Ever since, the Orthodox parishioners have been trying to recover. Five factories in the area gave them land and financing to start a new church that now stands half-finished, like a cathedral of disappointment.
For now, they pray under the asbestos roof of a temporary hall.
"When this religious war began in western Ukraine, it caused great moral damage," said Father Kurpita. "Many people's faith was not that strong and, psychologically, they could not stand the pressure and so they left the church," although, he asserts, some are now returning.
Cardinal Lubomyr Husar, who heads the Greek Catholic Church in Ukraine, said today that the lingering property conflicts in western Ukraine are "not real religious conflicts."
"The church is just the battleground," he said. "They reflect the personal ambitions of a person or a family in a village, perhaps someone who aspires to be more important. They are human cases in the worst sense of the word."

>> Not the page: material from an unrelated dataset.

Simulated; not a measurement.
{"series": "A molecule breaks one of a surface atom's bonds (the etchant: H₂O; the proton's relay: H₂O; the surface: Si(110), with one H on each top Si atom; the site: 1; the atom's end groups at first: (OH); the kind of bond: one to the solid; the earlier steps' gas: H₂O)", "what_changes": "the number of earlier steps on that atom, and where an atom has unlike bonds the one that breaks", "about": "These values are gathered from the members' own records, and the series may have further members that aren't given here. A pair of members is compared in the methods that have both. The methods disagree on it if two put it in opposite orders, each by more than any stated margin, and it's otherwise too close to tell if one is within that margin. Signs are counted likewise. A percentage is null where the mean size is within the margin. Agreement between methods doesn't show that they're right.", "quantities": [{"quantity": "the barrier from the lowest earlier minimum on the surface to the saddle, in eV", "methods_and_checks": ["Plane-wave PAW DFT on slabs in VASP 6.6.1, with no zero-point terms. A learned potential proposed the structures, r²SCAN+rVV10 converged them, and any other method is a single point on those. Where 19 saddles from the same search were set against experiments, mostly for small molecules on silicon and metals, r²SCAN+rVV10's energy from the gas was off by 0.38 eV on average (76% of their mean size), and too low in 18. Against seven measured activation energies of eliminations from silanes, halodisilanes and germanes in the gas, r²SCAN+rVV10 with zero-point terms was off by 0.18 eV on average (8%), and missed our mark on the changes between like reactions (0.28 eV off, or about 100% of their mean size). On those molecules ωB97M-V (7%) and CCSD(T) (5%) met our marks. The highest step of one atom's removal didn't predict the measured activation energies of eight whole etches of Si and SiO₂, and missed our mark. Four of those, all by halogens or their atoms, had a stage for which no path to a stable product was found, and the other four were off by 1.0 eV on average (about 80%). These checks, and any counts of repeated searches, are from calculations in our DFT code, another code. The quickest 15 of 28 steps that were searched afresh in both codes had the same outcomes, and their r²SCAN+rVV10 barriers and other energies differed by a mean 0.012 eV (about 1%), and at most 0.04 eV. The other 13 are pending. RPBE has no dispersion term, so can put a state that dispersion binds, as it does a large adsorbed molecule, far too high. The methods' agreement is therefore also counted without it. A value “on a cluster” is a hybrid's on the slab, corrected to the named method on a cluster that is cut from it, and so isn't independent of that hybrid's."], "members": [{"member": "0, (*Si)(*SiH)₂Si(OH), bond to *Si (a back bond)", "note": "Its own record lists a doubt.", "r²SCAN+rVV10": 1.72, "CCSD(T) on a cluster": 1.88, "HSE06-D3(BJ)": 1.72, "rev-vdW-DF2": 1.67, "RPBE": 2.0, "ωB97M-V on a cluster": 1.73}, {"member": "0, (*Si)(*SiH)₂Si(OH), bond to *SiH (a chain bond)", "note": "Its own record lists a doubt.", "r²SCAN+rVV10": 2.31, "CCSD(T) on a cluster": 2.67, "HSE06-D3(BJ)": 2.47, "rev-vdW-DF2": 2.26, "RPBE": 2.82, "ωB97M-V on a cluster": 2.52}], "agreement": {"margin": 0.03, "all methods but CCSD(T) on a cluster and RPBE and ωB97M-V on a cluster": {"on_each_member's_sign": {"agree": 2, "disagree": 0}, "on_each_pair's_order": {"agree": 1, "disagree": 0}}, "all methods": {"on_each_member's_sign": {"agree": 2, "disagree": 0}, "on_each_pair's_order": {"agree": 1, "disagree": 0}}, "HSE06-D3(BJ) against r²SCAN+rVV10": {"on_each_member's_sign": {"agree": 2, "disagree": 0}, "on_each_pair's_order": {"agree": 1, "disagree": 0}, "mean_difference": 0.08, "mean_absolute_difference_as_percent_of_the_mean_size": 4.0, "mean_absolute_difference_in_changes_between_members_as_percent_of_their_mean_size": 27.1}, "rev-vdW-DF2 against r²SCAN+rVV10": {"on_each_member's_sign": {"agree": 2, "disagree": 0}, "on_each_pair's_order": {"agree": 1, "disagree": 0}, "mean_difference": -0.05, "mean_absolute_difference_as_percent_of_the_mean_size": 2.5, "mean_absolute_difference_in_changes_between_members_as_percent_of_their_mean_size": 0.0}, "CCSD(T) on a cluster against r²SCAN+rVV10": {"on_each_member's_sign": {"agree": 2, "disagree": 0}, "on_each_pair's_order": {"agree": 1, "disagree": 0}, "mean_difference": 0.26, "mean_absolute_difference_as_percent_of_the_mean_size": 12.9, "mean_absolute_difference_in_changes_between_members_as_percent_of_their_mean_size": 33.9}, "RPBE against r²SCAN+rVV10": {"on_each_member's_sign": {"agree": 2, "disagree": 0}, "on_each_pair's_order": {"agree": 1, "disagree": 0}, "mean_difference": 0.395, "mean_absolute_difference_as_percent_of_the_mean_size": 19.6, "mean_absolute_difference_in_changes_between_members_as_percent_of_their_mean_size": 39.0}, "ωB97M-V on a cluster against r²SCAN+rVV10": {"on_each_member's_sign": {"agree": 2, "disagree": 0}, "on_each_pair's_order": {"agree": 1, "disagree": 0}, "mean_difference": 0.11, "mean_absolute_difference_as_percent_of_the_mean_size": 5.5, "mean_absolute_difference_in_changes_between_members_as_percent_of_their_mean_size": 33.9}}}, {"quantity": "the largest rise on the whole way from the reactants to the products, any desorption included, in eV", "methods_and_checks": ["Plane-wave PAW DFT on slabs in VASP 6.6.1, with no zero-point terms. A learned potential proposed the structures, r²SCAN+rVV10 converged them, and any other method is a single point on those. Where 19 saddles from the same search were set against experiments, mostly for small molecules on silicon and metals, r²SCAN+rVV10's energy from the gas was off by 0.38 eV on average (76% of their mean size), and too low in 18. Against seven measured activation energies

But to spend part of a day in this village, or among the Orthodox whom Father Kurpita serves, is to witness a festering conflict that still blends religion, culture and nationality.
The Greek Catholic Father Vasily, who sees himself as a missionary for his faith in western Ukraine, and the Orthodox Father Kurpita never speak, for instance.
"Very often I just walk past the church" — where the Orthodox were ejected — "on the way to the cemetery where we bury the dead," Father Kurpita said, "but this priest, he avoids meeting me."